The Centre for Media and Society (CEMESO), under the European Union Support to Democratic Governance in Nigeria (EU-SDGN) Programme recently convened an in-situ technical action session in Ado-Ekiti, bringing together editors, producers, reporters, and media executives to catalyse editorial and operational commitments ahead of the June 20 Ekiti State Governorship Election.

Executive Director of CEMESO, Akin Akingbulu, said the training was a direct response to documented gaps uncovered during the organisation’s pre-assessment field engagement in the state.

To him, “we do not believe in one-off interventions. Journalism cannot be strengthened by a workshop that arrives once and disappears.”

Sustainable capacity is built through structured return — through accountability, through implementation, and through honest interrogation of whether commitments made in one session have been acted upon before the next begins.’

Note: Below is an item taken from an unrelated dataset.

Calculated properties

The reaction Si-H* + SiMe3(NMe2) → Si-SiMe3* + HNMe2 (SiMe3(NMe2) = (dimethylamino)trimethylsilane) on Si(100)-(2×1), with one OH and one H on each dimer, and every OH on the same side of the row (1.18 nm² cell) was studied in HSE06-D3(BJ)//r²SCAN+rVV10 (remark: r2SCAN+rVV10 missed its lab check on barriers), where its activation barrier (from the adsorbed state) equals 1.39 eV and its transition-state energy (relative to the separated reactants) equals 0.54 eV.

The reaction aniline → NHPh* + H* (by N-H scission, opening one of the surface's Si-O bonds) on α-cristobalite SiO2(101) with 4.9 OCH3 per nm² (1.63 nm² cell) was studied in rev-vdW-DF2//r²SCAN+rVV10 (remark: r2SCAN+rVV10 missed its lab check on barriers), where its activation barrier (from the adsorbed state) equals 2.12 eV and its transition-state energy (relative to the separated reactants) equals 1.55 eV.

Akingbulu disclosed that the pre-assessment report had formally directed media practitioners and platforms to resist amplifying unverified information and to strengthen fact-checking mechanisms, particularly across digital channels, noting that the session was designed to catalyse precisely that embedding.

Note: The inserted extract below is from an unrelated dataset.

Computed values

Within r2SCAN+D3(BJ), a sheet of GeI2 is found to have an ionization energy of 6.0 eV.
nitratine (NaNO3) was studied in DFT (PBE) (remark: doubtful), where its hole mass (harmonic mean over directions) equals 7.101 m_e.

He cited specific safety incidents — including the arrest of journalist Omoniyi Feranmi for documenting vote trading and the targeting of activist-lawyer Dele Farotimi — as evidence that independent election coverage in Ekiti required deliberate institutional preparation, not optimism.

The Programme Manager, Timothy Bamidele, submitted that the session’s timing and specificity were both deliberate and urgent. With few weeks to the governorship election, Bamidele noted that the training placed direct responsibility on broadcast journalists to serve as the first point of interception against electoral misinformation.

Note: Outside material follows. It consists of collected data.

## Se6Br3Cl (P1)
DFT-HSE06 results
theoretical E_g^dir: 1.58 eV

## orthorhombic Ag3Ni2F7 (Imm2)
r²SCAN+U results
mass per unit volume: 6.26 g cm⁻³
E_compound − E_competing phases: 71 meV atom⁻¹

## α-NaFeO2
DFT-PBE results
largest site-resolved magnetic moment: 3.64 Bohr magnetons
μ_0M_s: 0.00 T
FM stabilisation energy against the most favourable competing order: -129 meV per magnetic atom
experimental value: saturation moment per atom = 1.25 μB (in a saturating field, pulsed-field magnetization to 25 T); NaFeO2 (β, Pna21): ordered moment = 4.2 μB (for Fe, 290 K)

## VHPO4 (Cmc21)
r²SCAN+U results
mass per unit volume: 3.45 g cm⁻³

## tetragonal CuGa5S4 (I-4)
DFT-r2SCAN results
theoretical E_g: 1.43 eV

## monoclinic Bi2CdSe4 (C2/m)
r²SCAN+rVV10 results
net spin moment: 0.00 μB/atom

## orthorhombic UBC (Pnma)
DFT-r2SCAN results
volume per atom: 12.2 A^3/atom

## tetragonal Rb2MnF5 (P4/mmm)
r²SCAN+rVV10 results
bulk modulus B_0: 27 GPa

## tetragonal KNa2CuO2 (I4mm)
DFT-PBE results
shear modulus of elasticity: 7.1 GPa
Young's modulus: 20 GPa

## monoclinic SrCr4O6 (P21/m)
r²SCAN+U results
remark: the magnetic order is undecided
largest site-resolved magnetic moment: 2.99 Bohr magnetons
μ_0M_s: 0.00 T
absolute value of the spin polarization at E_F: 0.0 %
FM stabilisation energy against the most favourable competing order: -96 meV per magnetic atom

## tetragonal YPd5Al2 (I4/mmm)
DFT-r2SCAN results
theoretical E_g: 0.00 eV

## orthorhombic Sr2YCu3O7 (Pmmm)
DFT-r2SCAN results
volume per atom: 12.4 A^3/atom

## tetragonal BeFeF4 (I-4)
r²SCAN+U results
heat of formation: -2.89 eV per atom

## trigonal SrMg2FeH8 (P-3m1), start: r²SCAN
G₀W₀@r²SCAN results
lowest direct E_g^QP (G0W0 from r2SCAN): 3.41 eV
G₀W₀/r²SCAN gap difference E_g(direct) − E_g(fundamental): 0.16 eV

## rhombohedral ZrTa4N5 (R-3m)
DFT-r2SCAN results
heat of formation: -1.37 eV per atom

## AlSb, gap: HSE06, wavelength: 589, thickness: 500
an independent-particle absorption spectrum (r²SCAN+rVV10, shifted to HSE06's gap) results
theoretical absorption onset offset E_onset − E_g: 0.61 eV
index of refraction at 589 nm: 3.69
birefringence value (Δn) at λ = 589 nm: 0.000
experimental value: refractive index = 3.2 (cubic, at 5000 nm)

He emphasised that WhatsApp, cited by 78 percent of focus group respondents as the primary source of election disinformation in Ekiti, remained entirely encrypted and unregulated, making the editorial decisions of individual journalists — particularly at the moment a voice note lands in a station’s inbox — the single most consequential line of defence available before the polls open.

The session formed part of the EU-SDGN Phase II media component, implemented by Centre for Media and Society (CEMESO), which targets six expected results including enhanced professionalism among media practitioners, strengthened capacity to counter electoral misinformation, improved civic and voter education coverage, and a stronger National Broadcasting Commission.